Saturday, May 05, 2007

“I plan to teach some version of this course again, though I will definitely change the syllabus substantially in future iterations. Name one or two texts we have read this term that you would recommend I include on future syllabi.”

To our last exam question, I personally wrote down M Butterfly and Dictee, but had also wanted to add The Gangster We Are All Looking For. However, in noticing that the question had specifically asked for only one or two texts, not to forfeit the easiest point on the exam by not following instructions, I left out Thúy’s book. But in the following week, Professor Suh asks us why so many of us wrote down this books, of all the novels we’re read for class. I find the question difficult to respond to articulately, but in feeling apologetic for looking sleepy/bored during the discussion, I thought I’d try and give it a feeble attempt.

As Sam has mentioned, the authors we have read reflect the wide spectrum of Asia/Asian America(?): east Asian, south Asian, southeast Asian, Philippina, hapa, and in some spoken word, Palestinian. However, in the realm of Asian American literature, I feel as though east Asians/east Asian Americans are the most common and have the most prominent voices, therefore I found it extremely refreshing to be reading from the south Asian, southeast Asian, etc…perspectives of Asian America. And to add to that, I want to say that I appreciated the more-or-less straightforward writing styles exhibited by Ozeki and the spoken word artists, and the use of format distortion in Hagedorn’s Dogeaters to display a historical construct formed by the stories of many characters.
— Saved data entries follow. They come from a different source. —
A Ga atom (neighbours O at 1.85, 1.87 and 1.92 Å; nearest metal Zn at 3.12 Å; 1.91 Å from the defect) with the most spin in its sphere at an O vacancy holding one H (charge 0; as H on metal; the missing O was bonded to 2 Ga and 1 Zn; nearest metals Zn at 1.8 Å, Ga at 1.9 Å, Ga at 1.9 Å, Zn at 3.2 Å and In at 3.3 Å) in amorphous form of InGaZnO4 was studied in HSE06 on r2SCAN geometries (remark: not checked against measurements; a learned potential made the glass; it may ionize in a larger cell; this method's Ga and In couplings were 30 to 70% too small in two measured radicals; the isotropic part lacks core polarization; this form is never the stable one in HSE06), where its Fermi contact term of the ⁶⁹Ga nucleus equals 3287 MHz, its smallest-magnitude ⁶⁹Ga A-tensor principal value equals 3209 MHz, its principal value of A(⁶⁹Ga) with the second-largest magnitude equals 3210 MHz and its ⁶⁹Ga hyperfine coupling A_zz (largest-magnitude principal value) equals 3442 MHz.
Within r2SCAN, a Ga atom (neighbours O at 1.86, 1.88, 1.89 and 1.92 Å; nearest metal Ga at 2.99 Å; 3.99 Å from the defect) at an O vacancy holding one H (charge 0; as H on metal; the missing O was bonded to 3 Ga; nearest metals Ga at 1.2 Å, Ga at 1.8 Å, Ga at 2.5 Å, Ga at 3.1 Å and Ga at 3.2 Å) in amorphous form of Ga2O3 (remark: not checked against measurements; a learned potential made the glass; this method's Ga and In couplings were 30 to 70% too small in two measured radicals; the isotropic part lacks core polarization; this form is never the stable one in HSE06) is found to have a Fermi contact term of the ⁶⁹Ga nucleus of 42.5 MHz, a smallest-magnitude ⁶⁹Ga A-tensor principal value of 40.2 MHz, a principal value of A(⁶⁹Ga) with the second-largest magnitude of 41.1 MHz and a ⁶⁹Ga hyperfine coupling A_zz (largest-magnitude principal value) of 46.1 MHz.
Within HSE06 on r2SCAN geometries, a Ga atom (neighbours O at 1.79, 1.83 and 1.86 Å; nearest metal Zn at 2.78 Å; 1.91 Å from the defect) with the most spin in its sphere at an O vacancy (charge +1; the missing O was bonded to 1 Ga and 2 Zn; nearest metals Zn at 1.7 Å, Ga at 1.9 Å, Zn at 2.1 Å, Ga at 3.1 Å and Ga at 3.4 Å) in amorphous oxide of Ga and Zn in the atomic ratio 1:1 (remark: not checked against measurements; a learned potential made the glass; this method's Ga and In couplings were 30 to 70% too small in two measured radicals; the isotropic part lacks core polarization; this form is never the stable one in HSE06) is found to have a Fermi contact term of the ⁶⁹Ga nucleus of 1113 MHz, a smallest-magnitude ⁶⁹Ga A-tensor principal value of 1045 MHz, a principal value of A(⁶⁹Ga) with the second-largest magnitude of 1045 MHz and a ⁶⁹Ga hyperfine coupling A_zz (largest-magnitude principal value) of 1250 MHz.
Within HSE06 on r2SCAN geometries, a Ga atom (neighbours O at 1.81, 1.86, 1.88 and 1.93 Å; nearest metal Zn at 2.93 Å; 4.47 Å from the defect) at an O vacancy (charge +1; the missing O was bonded to 3 Ga; nearest metals Ga at 1.9 Å, Ga at 2.1 Å, Ga at 2.2 Å, Zn at 2.9 Å and Ga at 3.0 Å) in amorphous oxide of Ga and Zn in the atomic ratio 5:1 (remark: not checked against measurements; a learned potential made the glass; it may ionize in a larger cell; this method's Ga and In couplings were 30 to 70% too small in two measured radicals; the isotropic part lacks core polarization; this form is never the stable one in HSE06) is found to have a Fermi contact term of the ⁶⁹Ga nucleus of 146 MHz, a smallest-magnitude ⁶⁹Ga A-tensor principal value of 142 MHz, a principal value of A(⁶⁹Ga) with the second-largest magnitude of 142 MHz and a ⁶⁹Ga hyperfine coupling A_zz (largest-magnitude principal value) of 153 MHz.
A Ga atom (neighbours O at 1.78, 1.83, 1.88 and 1.90 Å; nearest metal Ga at 2.97 Å; 4.34 Å from the defect) at an O vacancy (charge +1; the missing O was bonded to 3 Ga; nearest metals Ga at 1.8 Å, Ga at 1.8 Å, Ga at 2.6 Å, Ga at 3.5 Å and Ga at 3.5 Å) in amorphous Ga-Zn oxide (Ga:Zn = 2:1) was studied in r2SCAN (remark: not checked against measurements; a learned potential made the glass; this method's Ga and In couplings were 30 to 70% too small in two measured radicals; the isotropic part lacks core polarization; this form is never the stable one in HSE06), where its Fermi contact term of the ⁶⁹Ga nucleus equals 56.8 MHz, its smallest-magnitude ⁶⁹Ga A-tensor principal value equals 54.1 MHz, its principal value of A(⁶⁹Ga) with the second-largest magnitude equals 54.4 MHz and its ⁶⁹Ga hyperfine coupling A_zz (largest-magnitude principal value) equals 61.9 MHz.
A Ga atom (neighbours O at 1.85, 1.86, 1.90 and 1.92 Å; H at 2.06 Å; nearest metal Ga at 3.00 Å; 2.06 Å from the defect) at an O vacancy holding two H (charge +1; as two H on metals; the missing O was bonded to 1 In and 3 Ga; nearest metals Ga at 2.1 Å, Ga at 2.3 Å, In at 2.3 Å, Ga at 2.9 Å and In at 3.6 Å) in amorphous oxide of In and Ga in the atomic ratio 1:5 was studied in r2SCAN (remark: a learned potential made the glass; the structure isn't a minimum in HSE06; this method's Ga and In couplings were 30 to 70% too small in two measured radicals; the isotropic part lacks core polarization; this form is never the stable one in HSE06), where its Fermi contact term of the ⁶⁹Ga nucleus equals -133 MHz, its smallest-magnitude ⁶⁹Ga A-tensor principal value equals -114 MHz, its principal value of A(⁶⁹Ga) with the second-largest magnitude equals -139 MHz and its ⁶⁹Ga hyperfine coupling A_zz (largest-magnitude principal value) equals -145 MHz.
A Ga atom (neighbours O at 1.81, 1.83 and 1.86 Å; nearest metal Zn at 2.82 Å; 1.77 Å from the defect) with the most spin in its sphere at an O vacancy (charge +1; the missing O was bonded to 2 Ga and 1 Zn; nearest metals Ga at 1.8 Å, Ga at 1.8 Å, Zn at 2.1 Å, Ga at 2.9 Å and Zn at 3.5 Å) in non-crystalline In–Ga–Zn oxide with [In]:[Ga]:[Zn] = 1:3:2 was studied in HSE06 on r2SCAN geometries (remark: not checked against measurements; a learned potential made the glass; this method's Ga and In couplings were 30 to 70% too small in two measured radicals; the isotropic part lacks core polarization; this form is never the stable one in HSE06), where its Fermi contact term of the ⁶⁹Ga nucleus equals 937 MHz, its smallest-magnitude ⁶⁹Ga A-tensor principal value equals 880 MHz, its principal value of A(⁶⁹Ga) with the second-largest magnitude equals 886 MHz and its ⁶⁹Ga hyperfine coupling A_zz (largest-magnitude principal value) equals 1044 MHz.
Within r2SCAN, a Ga atom (neighbours O at 1.79, 1.83 and 1.84 Å; nearest metal Ga at 2.88 Å; 1.75 Å from the defect) at an O vacancy (charge +1; the missing O was bonded to 2 Ga and 1 Zn; nearest metals Ga at 1.7 Å, Ga at 1.7 Å, Zn at 2.2 Å, Zn at 2.7 Å and Zn at 3.6 Å) in amorphous oxide of Ga and Zn in the atomic ratio 1:2 (remark: not checked against measurements; a learned potential made the glass; this method's Ga and In couplings were 30 to 70% too small in two measured radicals; the isotropic part lacks core polarization; this form is never the stable one in HSE06) is found to have a Fermi contact term of the ⁶⁹Ga nucleus of 345 MHz, a smallest-magnitude ⁶⁹Ga A-tensor principal value of 301 MHz, a principal value of A(⁶⁹Ga) with the second-largest magnitude of 302 MHz and a ⁶⁹Ga hyperfine coupling A_zz (largest-magnitude principal value) of 433 MHz.
A Ga atom (neighbours O at 1.83, 1.84 and 1.88 Å; nearest metal Ga at 2.78 Å; 1.69 Å from the defect) with the most spin in its sphere at an O vacancy (charge +1; the missing O was bonded to 2 Ga and 1 Zn; nearest metals Ga at 1.7 Å, Ga at 1.8 Å, Zn at 2.6 Å, Zn at 3.2 Å and Ga at 3.3 Å) in non-crystalline In–Ga–Zn oxide with [In]:[Ga]:[Zn] = 1:3:6 was studied in LAK on r2SCAN geometries (remark: not checked against measurements; a learned potential made the glass; the isotropic part lacks core polarization; this form is never the stable one in HSE06), where its Fermi contact term of the ⁶⁹Ga nucleus equals 820 MHz, its smallest-magnitude ⁶⁹Ga A-tensor principal value equals 756 MHz, its principal value of A(⁶⁹Ga) with the second-largest magnitude equals 759 MHz and its ⁶⁹Ga hyperfine coupling A_zz (largest-magnitude principal value) equals 944 MHz.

However, I was more artistly touched by the deliberate placement of holes in content and the utilization of the telling nature of silence, which I felt marked Yamamoto’s and Thúy’s writing.

King-Kok Cheung describes it well:

“Feminist critics tend to see indirection in women writers as primarily a means to avert the masculine gaze…Yet I differ with those critics who view verbal restraint as necessarily a handicap stemming from social restrictions. I view it more as a versatile strategy in its own right. While [this] style may reflect special external constraint at the time of writing,…stories are the more compelling for being tacit and indirect” (Cheung 33).